Combining two images into one, or image blending, has many applications in image processing. One application that utilizes image blending is morphing { a special effect in motion pictures and animations that changes (or morphs) one image or shape into another through a seamless transition1. While there are many ways to perform morphing, we will use a combination of linear projective transformations to achieve our goal. A projective transformation is a process that applies translation, rotation and scaling to a plane to transform it into a different plane. Figure 1 shows different transformations applied to a plane2. This process works by using a non-singular (invertible) 3 × 3 matrix, referred to as the projection, or the transformation, matrix, and applying it to the plane coordinates to transform it from one system to another. In this project, we will concentrate on one type of those transformations, the ‘’Affine Transformation". You will apply affine transformations to different sections of images to produce the effect of non-linear image warping.

Figure 1: Examples of different transformations on an image.
In this project phase, there are three tasks that you need to be able to accomplish:

ˆ Derive different affine transformation matrices for different sections of the image, based on point correspondences between source and target images.

ˆ Apply the obtained transformations between the images, and blend two images to have a visually appealing result.

ˆ Blend two images, with varying weights, to generate a morphing video.

Preliminary Information

Python Modules

This project utilizes three popular Python modules:

ˆ numpy.

ˆ scipy.

ˆ imageio.

These modules have excellent documentation and community support, and while this project will use basic functionality from these modules, you are strongly encouraged to investigate them extensively, as you almost surely will need to work with them in any Python-related scientific code-base. These libraries are already present in the computer system and are accessible in PyCharm. Your work in this project will primarily be with the object ndarray from the module numpy.
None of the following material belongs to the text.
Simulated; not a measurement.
{"formula": "Ba2Y2Ge4O13", "space_group": "C2/c", "property": "relaxed structure and formation energy", "method": {"name": "r²SCAN", "program": "dft", "known_error": "On oxides and halides in our tests, it missed measured formation enthalpies by 0.07 eV per atom and volumes by 1% on average. Its competing phases and elements may have used any of our builds. Put on one zero, their energies agreed within 0.13 meV per atom in nine of ten, but about one magnetic run in fifty ended in another state."}, "notes": ["A learned potential took the relaxation's first steps, and DFT finished it. No distortion of lower symmetry was looked for, except any that an order of spins or orbitals brings, so the crystal may be unstable against one.", "The hull is built from a list of measured and predicted phases of these elements, in the same method. Most of those were relaxed by a learned potential and then loosely by DFT, which in a few left the potential's cell as it was.", "In our tests the cohesive energies of 22 transition metals missed by 0.4 eV per atom on average, and a compound carries its elements' errors in proportion.", "A label such as Ge1 counts that element's sites, in the structure's order.", "The formation energy is relative to bcc Ba, hcp Y (ferromagnetic in r²SCAN, unlike the real metal; the moments lower that metal by about 40 meV per Y atom), diamond Ge and O₂ molecules.", "Our list of phases has no other structure of this formula, so none was compared.", "The gap in r²SCAN is typically 20 to 30% too narrow, by our tests."], "structure": {"cell": {"a": 12.972, "b": 5.357, "c": 17.991, "beta": 105.04}, "sites": [["Ba", "8f", 0.1566, 0.0043, 0.3327], ["Y", "8f", 0.1127, 0.0099, 0.0858], ["Ge", "8f", 0.0656, 0.4572, 0.6822], ["Ge", "8f", 0.1226, 0.4688, 0.4638], ["O", "4e", 0, 0.6643, 0.25], ["O", "8f", 0.0203, 0.3313, 0.9045], ["O", "8f", 0.0673, 0.1696, 0.4677], ["O", "8f", 0.0749, 0.2236, 0.1876], ["O", "8f", 0.1623, 0.3902, 0.0531], ["O", "8f", 0.1738, 0.2607, 0.6932], ["O", "8f", 0.213, 0.4435, 0.4075]], "relaxed_in": "r²SCAN", "before_relaxation": {"source": "a guess, made by putting other elements into another crystal's structure, and relaxing or resizing it with learned potentials", "space_group": "C2/c", "cell": {"a": 13.03, "b": 5.375, "c": 17.971, "beta": 104.91}, "sites": [["Ba", "8f", 0.1571, 0.0021, 0.3322], ["Y", "8f", 0.1128, 0.0116, 0.0857], ["Ge", "8f", 0.0654, 0.4565, 0.682], ["Ge", "8f", 0.1236, 0.4695, 0.4633], ["O", "4e", 0, 0.6652, 0.25], ["O", "8f", 0.0206, 0.3312, 0.9047], ["O", "8f", 0.0679, 0.1715, 0.4678], ["O", "8f", 0.0762, 0.2251, 0.1877], ["O", "8f", 0.1641, 0.3876, 0.0523], ["O", "8f", 0.1727, 0.2601, 0.6928], ["O", "8f", 0.2128, 0.4432, 0.4061]]}}, "values": {"formation_energy_eV_per_atom": -2.696, "energy_above_hull_meV_per_atom": 0, "cohesive_energy_eV_per_atom": 5.78, "band_gap_eV": 4.39, "gap_is_direct": true, "least_direct_gap_eV": 4.39, "density_g_per_cm3": 5.23, "volume_Å3_per_atom": 14.37, "magnetic_order": "none", "dimensions_of_bonding": 3, "is_polar": false, "nearest_neighbours_Å": {"Ge–O": 1.72, "Y–O": 2.26, "Ba–O": 2.68}, "neighbours": {"Ba": "10 O at 2.68 to 3.30 Å [1 more O at 3.90 Å]", "Y": "7 O at 2.26 to 2.55 Å", "Ge1 and Ge2": "4 O at 1.72 to 1.82 Å [GeO₄ tetrahedron, angles 99 to 124°]", "O1": "2 Ge at 1.78 Å (137° apart) and 2 Ba at 2.84 Å", "O2": "2 Ge at 1.80 and 1.82 Å (119° apart), 1 Y at 2.55 Å and 1 Ba at 3.04 Å", "O3": "1 Ge at 1.77 Å, 2 Y at 2.27 and 2.44 Å and 1 Ba at 3.08 Å", "O4 and O7": "1 Ge at 1.72 to 1.74 Å, 1 Y at 2.26 to 2.32 Å and 2 Ba (1 at 2.72 to 2.81 and 1 at 3.16 to 3.30 Å)", "O5": "1 Ge at 1.73 Å, 1 Y at 2.26 Å and 1 Ba at 2.76 Å", "O6": "1 Ge at 1.72 Å, 1 Y at 2.38 Å and 2 Ba at 2.68 and 2.94 Å"}, "shortest_distances_of_other_pairs_Å": {"Ge–Ge": 3.11, "Y–Ge": 3.19, "Ba–Ge": 3.54, "Y–Y": 3.66, "Ba–Y": 3.98}, "lowest_mixture_of_other_formulas": [{"formula": "BaY2Ge3O10", "space_group": "P2_1/m", "share_of_atoms": 0.762, "formation_energy_eV_per_atom": -2.748, "structure_is_by_analogy": true}, {"formula": "BaGeO3", "space_group": "C2/c", "share_of_atoms": 0.238, "formation_energy_eV_per_atom": -2.502, "structure_is_from": "OQMD"}], "energy_above_that_mixture_meV_per_atom": -6}, "notes_on_the_results": {"notes": ["Through its 10 O, Ba shares faces with 1 Ba and 1 Y, edges with 3 Y and 4 Ge, and corners with 4 Ba, 1 Y and 4 Ge. Through its 7 O, Y shares a face with 1 Ba, edges with 3 Ba, 1 Y and 1 Ge, and corners with 1 Ba and 6 Ge. Through its 4 O, Ge1 shares edges with 2 Ba and 1 Y, and corners with 3 Ba, 1 Y and 2 Ge (Ge–O–Ge 119 to 137°). Through its 4 O, Ge2 shares edges with 2 Ba, and corners with 1 Ba, 5 Y and 1 Ge (Ge–O–Ge 119°).", "The relaxed crystal is itself among the listed phases, one built by analogy with a form of Ba₂Pr₂Ge₄O₁₃.", "No moments survive from a start with parallel spins.", "The band gap is direct, at Γ."]}, "run_times": {"relaxation_and_ground_state": ["The learned potential PET-MAD, first guess at the structure, which DFT may not use (42 atoms): 22 s on 4 vCPUs (AMD EPYC).", "r²SCAN single point, 2 runs (42 atoms): 17 s (15 k-points, spin-polarised) and 21 s (80 k-points) on 16 vCPUs (AMD EPYC).", "r²SCAN relaxation (42 atoms, 15 k-points, 6 steps): 18 s on 16 vCPUs (AMD EPYC).", "r²SCAN single point with band energies, 2 runs (42 atoms, 15 k-points): 10 s (bands at 5 k-points) and 25 s (bands at 47 k-points) on 16 vCPUs (AMD EPYC).", "Together these used 26 vCPU-minutes."]}}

Please note the following:

ˆ You should import numpy is as: import numpy as np

ˆ You will need to perform all mathematical operations using numpy types, like np.uint8 and np.float64, as opposed to native Python types integers and floats, to reduce numerical errors.

ˆ There are multiple ways to carry out the same operation in numpy, but some are fast and some are very slow. Choosing the wrong method can significantly slow down your development and performance.

ˆ Based on many factors related to carrying out mathematical operations in the code, your results might have slight numerical variations from the reference images. Your images will be accepted as long as they look \visually" identical to the human eye.

Accessing Image Data

In its simplest form, an image is a 2D Array of pixels. (Review the module imageio for information on loading an image into a 2D array.) In gray-scale images, a pixel is represented by a single byte, i.e. it takes an integer value between 0 and 255, while in color images, each pixel is represented by three bytes, one for Red, Green and Blue respectively, and each one can take a value between 0 and 255 as well. The colors in the image are also referred to as “channels" or “bands". Without loss of generality, we will be discussing how to work with gray-scale images.

Figure 2: An image can be accessed either by row and column indices, or by x and y coordinates.

Since the mathematical foundation of affine transformation is based on plane-to-plane transformation, it is useful to think of an image as a surface on a xy-plane, where at each specific (x; y) coordinates you get f(x; y) which corresponds to the pixel value at the [x; y] indices. As shown in figure 2, the convention is for the origin to be in the upper-left corner of the image, which helps align the x and y coordinates with the row and column indices of the image such that x is the column value, and y is the row value.



Figure 3: An example of an affine transformation.
Note that when accessing an image by row and column indices, it is indexed as a matrix, i.e. it is accessed as img[row, column], but when it is accessed using the Cartesian system, it is accessed as f(x; y). This distinction is crucial to keep in mind; because, based on what accessor method you are using, the order might be reversed. (Please refer to the documentation of the library function you are using to identify the convention of that function.)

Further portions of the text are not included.